Mission: Impossible -- Rogue Nation
This, the fifth installment in the "Mission: Impossible" movie franchise, follows up on the events of 2011's installment, "Ghost Protocol," but only in a tangential way. The main thrust of "Mission Impossible: Rogue Nation" has to do with a super-secret cabal of former intelligence agents who operate under the name The Syndicate.
"Ghost Protocol" comes back to haunt the IMF team -- led by Ethan Hunt (Tom Cruise), and including maverick computer specialists Benji Dunn (Simon Pegg) and Luther Stickell (Ving Rhames), as well as the much more hidebound William Brandt (Jeremy Renner) -- when a Congressional panel shuts down their agency at the urging of CIA Director Hunley (Alec Baldwin).

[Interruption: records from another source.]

DFT results

Formula; System; Theory; Remark; Result
a-SiO2 at a surface coverage of 4.1 OH/nm²; reaction O-H* + SiH3Me → O-SiH2Me* + H2 (first ligand exchange), 1.45 nm² cell; rev-vdW-DF2//r2SCAN+rVV10; "r2SCAN+rVV10 missed its lab check on barriers; one patch of a glass that a learned potential made"; "transition-state energy above the adsorbed reactants 1.48 eV; barrier height measured from the separated reactants 0.98 eV; reverse barrier from the adsorbed products 2.12 eV; overall energy barrier including desorption (largest rise from any state to a subsequent one) 1.48 eV"
Si(110) surface with each topmost Si atom bonded to one H atom; etch step (*Si)(*SiH)2SiH + HF(g) + H2O(g) → (*SiH)2SiHF + *SiH + H2O(g) (HF breaking the Si-Si back bond, with H2O as the proton's relay), 1.25 nm² cell; HSE06-D3(BJ)//r2SCAN+rVV10; "r2SCAN+rVV10 missed its lab check on barriers; a higher saddle may lie on the way; the saddle covers only part of the step"; "intrinsic activation barrier (referenced to the adsorbed reactants) 1.82 eV; energy of the transition state with respect to the infinitely separated reactants 1.17 eV; reverse barrier from the adsorbed products 1.80 eV"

Computed values

DFT-HSE06 gives orthorhombic Zr2PtSi2 (Immm, orthorhombic) (remark: doubtful: it includes the strain energy of another functional's geometry) a formation energy of -1.17 eV/atom. AM05 predicts that rhombohedral In3Ga2As2Bi3 (R3m, rhombohedral) (remark: doubtful: it includes the strain energy of another functional's geometry) has a formation energy of -0.04 eV/atom. rVV10 gives rhombohedral InGeTe3 (R-3, rhombohedral) a formation energy of -0.16 eV/atom. MACE-MPA-0 (machine-learned potential) gives tetragonal Pt3ZnGa2 (P4/mmm, tetragonal) a formation energy of -0.54 eV/atom.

First-principles data

HSEsol run on Al2PAs (Pm), S_P defect (site 1 of 3), 16.7% S-doped finished: calculated largest energy gap near the Fermi level = 1.741 eV, calculated energy separation between the highest filled and lowest empty states = 0.000 eV
PBE run on LaY4N5 (R-3m) finished: calculated largest energy gap near the Fermi level = 0.209 eV, calculated energy separation between the highest filled and lowest empty states = 0.209 eV
PBEsol run on HfZr2TiO8 (I-4) finished: calculated largest energy gap near the Fermi level = 3.414 eV, calculated energy separation between the highest filled and lowest empty states = 3.414 eV
PBEsol run on SnGeSe4 (I-4), Al_Sn defect, 12.5% Al-doped (remark: doubtful: the moment doesn't fit the electron count, so bands are partly filled on this k-mesh) finished: calculated largest energy gap near the Fermi level = 1.091 eV, calculated energy separation between the highest filled and lowest empty states = 0.000 eV
LDA run on ZnTe (I-4m2), v_Zn (q = 0) defect, biaxially strained by -1% in the (001) plane, cell of 32 atoms finished: calculated largest energy gap near the Fermi level = 1.090 eV, calculated energy separation between the highest filled and lowest empty states = 0.000 eV; vs experiment: undoped ZnTe (zincblende, F-43m): band gap 2.3 eV
AM05 run on Sr2ZrTiO6 (I4/m), N_O defect (4-fold site), 16.7% N-doped finished: calculated largest energy gap near the Fermi level = 1.532 eV, calculated energy separation between the highest filled and lowest empty states = 0.000 eV
PBE0@PBE run on Ge3Si (R-3m), Ge_Si (q = 0) defect, cell size N_atoms = 72 finished: calculated largest energy gap near the Fermi level = 1.554 eV, calculated energy separation between the highest filled and lowest empty states = 1.554 eV
LDA run on ScGe2SbTe5 (P3m1) finished: calculated largest energy gap near the Fermi level = 0.292 eV, calculated energy separation between the highest filled and lowest empty states = 0.292 eV
LAK run on In3GaP4 (R3m) finished: calculated largest energy gap near the Fermi level = 1.346 eV, calculated energy separation between the highest filled and lowest empty states = 1.346 eV; vs experiment: In0.75Ga0.25P (P63mc): band gap 1.6 eV (nanostructure, 10 K, photoluminescence assigned to band-to-band emission)
HSE06 run on Mg3ZnO4 (Pm-3m) finished: calculated largest energy gap near the Fermi level = 4.138 eV, calculated energy separation between the highest filled and lowest empty states = 4.138 eV
r2SCAN run on In7P2As5 (R3m), neutral As vacancy (site 2 of 5), 42-atom cell (remark: doubtful) finished: calculated largest energy gap near the Fermi level = 0.202 eV
HSE06 run on MgZnTe2 (P-4m2) finished: calculated largest energy gap near the Fermi level = 2.481 eV, calculated energy separation between the highest filled and lowest empty states = 2.481 eV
Simulation summary

formula; symmetry; theory; result
SnSi3S8; I-4; r²SCAN+rVV10; cell volume per atom 24.3 Å^3/atom
Li₂Sr₃Fe₄O₁₁; Cmmm; r²SCAN+U; calculated energy band gap 0.00 eV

We ran DFT (r2SCAN) on the V_Ni–P complex in nickel monosilicide (NiSi) in Pnma, #62 (P next to 5 Ni and 3 Si, one Si atom moved from its own site to a site of Ni) (remark: rough, from a coarse k-mesh) and found that its relaxation volume is 5.8 Å³.
When Na_i in a-SiOCN:H (11% H) (charge +1, mean over cells) is calculated with DFT (r2SCAN) (remark: the glass is a bond-switching model), the Bader charge of Na (at the transition state of migration) is 0.92 e, the net spin moment (at the transition state of migration) is 0 μB, the distance from Na to its nearest atom (at the transition state of migration) is 2.26 Å and the strain energy of the glass (at the transition state of migration) is 0.38 eV.
When an H atom (neighbours Zn at 1.68 Å (which has 3 O), Ga at 2.08 Å (4 O); nearest O at 2.41 and 2.53 Å; H at 1.52 Å) with the most spin in its sphere at an O vacancy holding two H (charge +1; as two H on metals; the missing O was bonded to 2 Ga and 1 Zn; nearest metals Ga at 2.0 Å, Zn at 2.0 Å, Ga at 2.4 Å, Zn at 3.1 Å and Ga at 3.2 Å) in amorphous Ga-Zn oxide (Ga:Zn = 1:1) is calculated with LAK on r²SCAN geometries (remark: a learned potential made the glass; the structure isn't a minimum in HSE06; this form is never the stable one in HSE06), the isotropic ¹H hyperfine coupling is 608 MHz, the principal ¹H hyperfine value (smallest in size) is 604 MHz, the principal ¹H hyperfine value (middle in size) is 607 MHz and the principal ¹H hyperfine value (largest in size) is 612 MHz.
We ran optB88-vdW//rev-vdW-DF2 on CH₃CH₂CHC adsorbed on θ-CuAl₂(001) with Al termination (remark: the same calculation in rev-vdW-DF2 missed its lab check) and found that its formation energy (against CH4(g) and H2(g)) is 3.20 eV.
First-principles data

Formula; Case; Functional; Remark; Result
F-loss channel forming TiF(OH)₂⁻ in DEA to gaseous TiF₂(OH)₂; -; PBE0-D3(BJ)//ωB97X-D3(BJ); not checked against measurements; thermochemical threshold E_th(0 K) 5.34 eV
HfO₂ (monoclinic, P21/c); clamped to the polar phase's (011) plane at +1% biaxial strain, in its own lowest orientation; GGA-PBEsol; not checked against measurements; "smallest pseudocubic lattice constant 4.974 Å; middle pseudocubic lattice parameter 5.218 Å; longest pseudocubic axis 5.281 Å"
O atom loss from gaseous OsO₄ to form OsO₃; -; B2GP-PLYP-D3(BJ)//ωB97X-D3(BJ); not checked against measurements; energy required to break the bond at T = 0 K 4.81 eV
amorphous oxide of In and Ga in the atomic ratio 1:1; "In atom (bonded to 5 O; to 6 O without the defect; 2.55 Å from the defect) at an O vacancy (charge 0; the missing O was bonded to 4 In; nearest metals In at 1.7 Å, In at 2.1 Å, In at 2.5 Å, In at 2.6 Å and Ga at 3.8 Å)"; r²SCAN; "such values missed their lab check, which had only other elements; a learned potential made the glass; includes a lasting rearrangement of the glass"; "¹¹⁵In NQCC (C_Q) 298 MHz; quadrupole asymmetry parameter η 0.84"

First-principles data

Calculations on Cu₃La₆Ni in Amm2 with MACE-MPA-0 (machine-learned potential) (remark: doubtful: the cell and its end members may not have kept one structure) yield a mixing enthalpy with respect to I4/mmm La₃Cu₂ and I4/mmm La₃Ni₂ of 3.507 meV/atom.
Computed values

Au3Cu2 (space group R-3m) by HISS => N(E) within ~0.2 eV of E_F 0.223 states/eV per atom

Calculated properties

PtSb2 (platinum diantimonide) (Fm-3m)
functional: optB88-vdW
remark: without LO-TO splitting
highest optical phonon frequency at Γ: 130 cm⁻¹
measured: PtSb2 (Pa-3): highest zone-centre phonon = 202 cm⁻¹ (single crystal, 295 K, far-infrared reflectivity)

NiAl3 (nickel trialuminide) (Pmmm)
functional: MS2
remark: doubtful
average band velocity magnitude at E_F: 7.108 10⁵ m/s

HP1-SiS2 (P21/c), +2.4% uniaxial strain along [010], other dimensions held
functional: HSE06+D3
remark: without LO-TO splitting
highest optical phonon frequency at Γ: 616 cm⁻¹
measured: unstrained SiS2 (bulk chain structure of edge-sharing tetrahedra, Ibam): highest zone-centre phonon = 630 cm⁻¹ (Raman)

Ir-Ni-Cu-Al compound IrNiCuAl3 (P4mm)
functional: DFT (PBEsol)
resistivity–mean free path product in the basal plane: 14.27 10⁻¹⁶ Ω m²
Poisson's ratio ν_H in the Hill approximation: 0.282
polycrystalline longitudinal sound velocity: 5.904 km s⁻¹
transverse elastic wave velocity in the polycrystal: 3.256 km s⁻¹
θ_D from elastic constants: 463.6 K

The bad news comes at an awkward moment for Hunt, who is in London trying to gather tangible evidence for The Syndicate, whose movements have been so shadowy, and yet their actions so bold, that Hunley believes the new organization doesn't even exist -- while Hunt is convinced they are planning something huge, and diabolical.

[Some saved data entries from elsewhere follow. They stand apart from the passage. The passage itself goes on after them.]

{"compound": "SrAg2SiSeS3", "space_group": "P1, No. 1", "method": "r2SCAN", "bulk over shear modulus": 2.63, "longitudinal sound speed [km/s]": 3.94, "transverse sound speed [km/s]": 1.98, "mean sound speed [km/s]": 2.22, "Debye temperature [K]": 233, "minimum lattice thermal conductivity [W/(m K)]": 0.55}
{"compound": "C4H12F3FeN2O4S", "space_group": "P-1, No. 2", "method": "r2SCAN+rVV10", "mean Bader basin volume (N) [Å³]": 10.0, "mean Bader basin volume (H) [Å³]": 4.4, "mean Bader basin volume (Fe) [Å³]": 7.3, "mean Bader basin volume (C) [Å³]": 7.9, "mean Bader basin volume (O) [Å³]": 16.3, "mean Bader basin volume (S) [Å³]": 3.6}
{"compound": "CrThSe3", "space_group": "Pnma", "method": "r2SCAN", "electron mass (along b) [m_e]": 1.0, "electron mass (along c) [m_e]": 1.1, "electron mass (along a) [m_e]": 8.6}
{"compound": "BaLa2Ga6", "space_group": "P6/mmm", "method": "r2SCAN", "plasma frequency [eV]": 2.85, "rms Fermi velocity [×10⁵ m/s]": 3.68, "resistivity times mean free path [×10⁻¹⁶ Ω m²]": 24.5, "lowest plasma frequency [eV]": 2.63, "highest plasma frequency [eV]": 2.95, "resistivity times mean free path along best axis [×10⁻¹⁶ Ω m²]": 23.9}
{"compound": "Li3PS4", "space_group": "Pmn21", "method": "r2SCAN shifted to the HSE06 gap", "refractive index at 589 nm (along a)": 2.08, "refractive index at 589 nm (along b)": 2.09, "refractive index at 589 nm (along c)": 2.09}
{"compound": "SnH4", "space_group": "C2/c", "method": "r2SCAN+rVV10", "nearest neighbours (Sn–H) [Å]": 1.71}
{"compound": "Rh3Si4", "space_group": "Pnma", "method": "r2SCAN", "absorption of a small sphere in water (400 to 700 nm) [μm²/μm³]": 9.2, "absorption of a small sphere in water (700 to 1350 nm) [μm²/μm³]": 3.7}
{"compound": "TiW", "space_group": "Amm2, No. 38", "method": "r2SCAN", "states at the Fermi level [per eV per atom]": 0.96}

Calculated properties

crystal; symmetry; method; result
TlCdPaBr6; P-31c, No. 163; r2SCAN+rVV10; "sizes of spin moments (with spin-orbit coupling, Cd) 0.31 μB; sizes of spin moments (with spin-orbit coupling, Pa) 1.07 μB; net spin moment (with spin-orbit coupling) 1.93 μB per formula unit"
Cs2NpI5Br; I4mm, No. 107; r2SCAN+rVV10; sizes of spin moments (with spin-orbit coupling, Np) 2.89 μB
BaMn2CmO6; P4/mmm, No. 123; r2SCAN+U; "sizes of spin moments (with spin-orbit coupling, Mn) 3.09 μB; sizes of spin moments (with spin-orbit coupling, Cm) 6.46 μB; net spin moment (with spin-orbit coupling) 0.16 μB per formula unit"
BaSrCu3CmO7; Pmm2, No. 25; r2SCAN+U; sizes of spin moments (with spin-orbit coupling, Cm) 6.05 μB
Sc6Sn2Ge; P-62m, No. 189; r2SCAN; "sizes of spin moments (with spin-orbit coupling, Sc) 0.55 μB; net spin moment (with spin-orbit coupling) 5.90 μB per formula unit"
UZrPN2; P3m1; r2SCAN; sizes of spin moments (with spin-orbit coupling, U) 0.75 μB
CsCuAuS2; Cmme, No. 67; r2SCAN+rVV10; sizes of spin moments (with spin-orbit coupling, Cu) 0.27 μB
CrAmI6; C2/m, No. 12; r2SCAN+U+rVV10; "sizes of spin moments (with spin-orbit coupling, Cr) 3.28 μB; sizes of spin moments (with spin-orbit coupling, Am) 5.87 μB; net spin moment (with spin-orbit coupling) 8.92 μB per formula unit"
Cu3(TeO3)2F2; C2/m, No. 12; r2SCAN+rVV10; sizes of spin moments (with spin-orbit coupling, Cu) 0.64 μB
NaCu2UCl8; P-1; r2SCAN+U; "sizes of spin moments (with spin-orbit coupling, Cu) 0.36 μB; sizes of spin moments (with spin-orbit coupling, U) 1.75 μB"
VRh4Zn2Sn; P4/mmm, No. 123; r2SCAN; sizes of spin moments (with spin-orbit coupling, V) 1.31 μB
RbMn2PuI8; P-3, No. 147; r2SCAN+U; "sizes of spin moments (with spin-orbit coupling, Mn) 4.47 μB; sizes of spin moments (with spin-orbit coupling, Pu) 4.80 μB; net spin moment (with spin-orbit coupling) 14.86 μB per formula unit"
Ni2HfGeO6; R3, No. 146; r2SCAN+U; sizes of spin moments (with spin-orbit coupling, Ni) 1.67 μB
NaNpSn2Cl8; P-1; r2SCAN+U; "sizes of spin moments (with spin-orbit coupling, Np) 3.58 μB; net spin moment (with spin-orbit coupling) 3.88 μB per formula unit"
MnPdSb6; C2/m, No. 12; r2SCAN+rVV10; sizes of spin moments (with spin-orbit coupling, Mn) 3.40 μB
Cs2TlMoCl6; Fm-3m, No. 225; r2SCAN+U+rVV10; sizes of spin moments (with spin-orbit coupling, Mo) 2.14 μB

What The Syndicate's larger goal might be is never made clear. Instead, the film focuses on the rivalry between Hunt -- who finds himself the subject of a manhunt by the CIA -- and the mysterious leader of The Syndicate, a brutal killer whose familiarity with the IMF's methods enables him to create a warped mirror image of the group. Ethan and his cohort of super-spies may have met their match.
Ethan is also evenly matched by a potential recruit for The Syndicate, a disavowed agent from British Intelligence name dills (Rebecca Ferguson). She's beautiful, brilliant, and lethal; Hunt and Ilsa's flirtations are powered not just by her classy dress sense, but also but the question mark hanging over her. Just whose side is she really on? Even the bloodless, unflappable leader of The Syndicate vacillates between wanting to kiss her and kill her. Lisa handles him the same way she seems to handle men in general: Tossing a gun at him, she invites him to place either his trust or a few rounds in her, but to make up his mind one way or the other.

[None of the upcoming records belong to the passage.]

Calculated properties

## CdHfAs2O8 (I-4m2), -2.4% biaxial strain in the (001) plane
PBEsol results
average volume per atom: 11.8 Å³/atom

## trigonal CdHgSeTe (No. 156)
revPBE+D3(BJ) results
remark: doubtful
Voigt–Reuss–Hill shear modulus: 8.68 GPa
VRH-averaged elastic modulus E: 24.48 GPa
elastic stiffness constant C11: 58.19 GPa
elastic stiffness constant C12: 42.85 GPa
elastic stiffness constant C13: 33.58 GPa
elastic stiffness constant C33: 71.26 GPa

## tetragonal lithium hexafluoromanganate(IV) (No. 136)
PBE results
elastic stiffness constant C44: 26.07 GPa
maximum local spin moment: 2.387 μB
Hill-averaged Poisson ratio: 0.262
longitudinal wave speed c_L in a polycrystal: 5.210 km/s
polycrystalline transverse sound velocity: 2.958 km/s
Debye temperature from elastic constants: 443.6 K

## orthorhombic Y6Co2Ga (No. 71)
PBE results
net magnetization: 0.00 Bohr magnetons per atom

## tetragonal Hf3ZrO8 (No. 121)
PBE results
remark: doubtful
direction-averaged hole mass m_h (harmonic mean): 1.609 m₀

## hexagonal Li8GeO6 (No. 185), +1% uniaxial strain parallel to [1-100]
PBEsol results
computed bandgap energy: 3.62 eV

## tetragonal WCrO6 (No. 99)
PBE results
remark: doubtful
average volume per atom: 14.2 Å³/atom

## tetragonal Zn2Mn2AsSb (No. 99)
PET-OMat-S (machine-learned potential) results
average volume per atom: 16.7 Å³/atom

DFT (PBEsol) gives the (110) surface plane of ordered Fe2Ga0.5Al2.5 (P4/mmm) (6.2 Å film) a surface energy of 1.93 J/m².
EAM (force field) predicts that CoNiPt4 (P4/mmm) (remark: without LO-TO splitting) has a top optical phonon of 237 cm⁻¹.
hybrid DFT (HSE06) gives the (100) surface plane of Ag4Zn (C2/m) (9.5 Å film) a work function of 3.88 eV.
r²SCAN+SOC gives the (100) surface plane of IrPdSnZn (I-4m2) (6.2 Å film) a work function of 4.54 eV.
DFT (PBEsol) gives C6Mo3TaTi4 (P1) a density of states within about 0.4 eV of the Fermi level of 0.432 states/eV per atom and an energy of mixing from Ti2Ta2C3 and Ti2Mo2C3 in the C2/m structure of 2.705 meV/atom.
DFT (r2SCAN) gives the point defect Zr_Ti in NbO6Pb2Ti (P4/mmm) (1 in 4) a density of states within about 0.4 eV of the Fermi level of 0.286 states/eV per atom.
DFT (PBEsol) predicts that CoCuNi (P4mm) has a lowest optical phonon at the zone centre (negative if imaginary) of 104.0 cm⁻¹.
DFT (r2SCAN) predicts that IrYb (Pm-3m) (remark: doubtful) has an energy of formation of -0.55 eV per atom.
DFT (r2SCAN) gives AuMg2Y (F-43m) a lattice constant a of 6.984 Å.
rMS-RPBEl predicts that a slab model of the (110) surface of AlAuScZn (about 9 Å thick, with Li for the outermost Zn) has a work function of 3.07 eV.
TASK predicts that the (100) surface plane of Ni3Pt4W2 (C2/m) (8.1 Å film) has a theoretical band gap of 0.00 eV.
PBEsol+U predicts that the point defect Cd_Al (site 1 of 2) in ordered Sc0.25In0.25Al0.5N (Pmm2) (1 in 8) (remark: doubtful) has a net spin moment of the cell of 0.019 μB and a largest spin moment on one atom of 0.002 μB.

Q: What does PET-OMat-S (machine-learned potential) give for tetragonal MoWO6 in P4/mmm, #123 (at p = 9 GPa) (remark: without LO-TO splitting)?
A: The top optical phonon is 1036 cm⁻¹.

DFT results

Co3Rh (No. 25) by r²SCAN -> free-carrier plasma energy without interband screening 5.45 eV, lowest of the three principal unscreened plasma energies 5.23 eV, plasmonic figure of merit −ε′/ε″ at 633 nm 0.27, solar absorptance at zero transmittance 32 %, daylight transmittance of a 10 nm film 13 %, width of the photon-energy range with hyperbolic dispersion 0.00 eV
VSn2 (No. 70) by r²SCAN -> free-carrier plasma energy without interband screening 2.04 eV, solar absorptance at zero transmittance 44 %, daylight transmittance of a 10 nm film 16 %, interband ε_2 averaged over 800–2500 nm 36
BaAu (Pm-3m) by r²SCAN -> free-carrier plasma energy without interband screening 5.41 eV, lowest bulk plasmon energy 2.77 eV, photon-energy span of the clear window above the plasmon 0.00 eV, plasmonic figure of merit −ε′/ε″ at 633 nm 0.29, solar absorptance at zero transmittance 47 %, daylight transmittance of a 10 nm film 54 %
TiNbP (Pnma) by r²SCAN -> free-carrier plasma energy without interband screening 2.79 eV, lowest of the three principal unscreened plasma energies 2.61 eV, lowest bulk plasmon energy 20.54 eV, solar absorptance at zero transmittance 41 %, daylight transmittance of a 10 nm film 20 %, width of the photon-energy range with hyperbolic dispersion 0.00 eV
Ru2CuZn (No. 99) by r²SCAN -> free-carrier plasma energy without interband screening 4.83 eV, lowest of the three principal unscreened plasma energies 3.05 eV, lowest bulk plasmon energy 12.83 eV, solar absorptance at zero transmittance 35 %, daylight transmittance of a 10 nm film 10 %, width of the photon-energy range with hyperbolic dispersion 0.00 eV
NiAsO2 (R-3m) by r2SCAN+U -> free-carrier plasma energy without interband screening 5.12 eV, lowest of the three principal unscreened plasma energies 3.68 eV, lowest bulk plasmon energy 19.27 eV, plasmonic figure of merit −ε′/ε″ at 633 nm 0.60, solar absorptance at zero transmittance 44 %, daylight transmittance of a 10 nm film 55 %
HfTa2Si2 (No. 127) by r²SCAN -> free-carrier plasma energy without interband screening 2.93 eV, lowest of the three principal unscreened plasma energies 2.71 eV, lowest bulk plasmon energy 20.42 eV, solar absorptance at zero transmittance 44 %, daylight transmittance of a 10 nm film 20 %, width of the photon-energy range with hyperbolic dispersion 0.00 eV
NiCu3Zn4 (No. 123) by r²SCAN -> free-carrier plasma energy without interband screening 8.14 eV, lowest of the three principal unscreened plasma energies 7.81 eV, lowest bulk plasmon energy 11.51 eV, plasmonic figure of merit −ε′/ε″ at 633 nm 1.8, solar absorptance at zero transmittance 23 %, daylight transmittance of a 10 nm film 44 %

This is rote stuff, as are the various daring hijinks Hunt and his guys get up to in an effort to clear the IMF's disgraced name, prove the existence of The Syndicate, evade Hunley's forces, and outwit their mysterious new nemesis. But that's not to say the movie isn't fast-paced and fun; if nothing else, "Rogue Nation" has the sense to stick with what the "Mission: Impossible" movies do best, blending outrageous action, globe-spanning intrigue, brothers-in-arms camaraderie, a whiff of sex, and a sprinkling of laughs (many of them, naturally, belonging to the Pegg who is, after all, a comedian). Whereas "Ghost Protocol" attempted to be a comedy, "Rogue Nation" plays its absurdities straight and lets the humor well up naturally, fed by the ground springs of the genre's own testosterone-driven macho fantasies.
The ever-youthful Cruise is less boyish than he used to be, but he's far from running low on energy. Neither is the "Mission: Impossible" franchise. Christopher McQuarrie, who both writes and directs, displays confidence and skill in crafting the story and keeping it broadly logical, but packed with enough thrills to divert attention from the basic questions it never addresses: Just what does The Syndicate want to achieve? How has it seduced so many top-level agents from so many intelligence agencies around the world? In any other kind of movie, this information would be rather important to the plot. Not here. You roll your eyes -- but you also roll with it.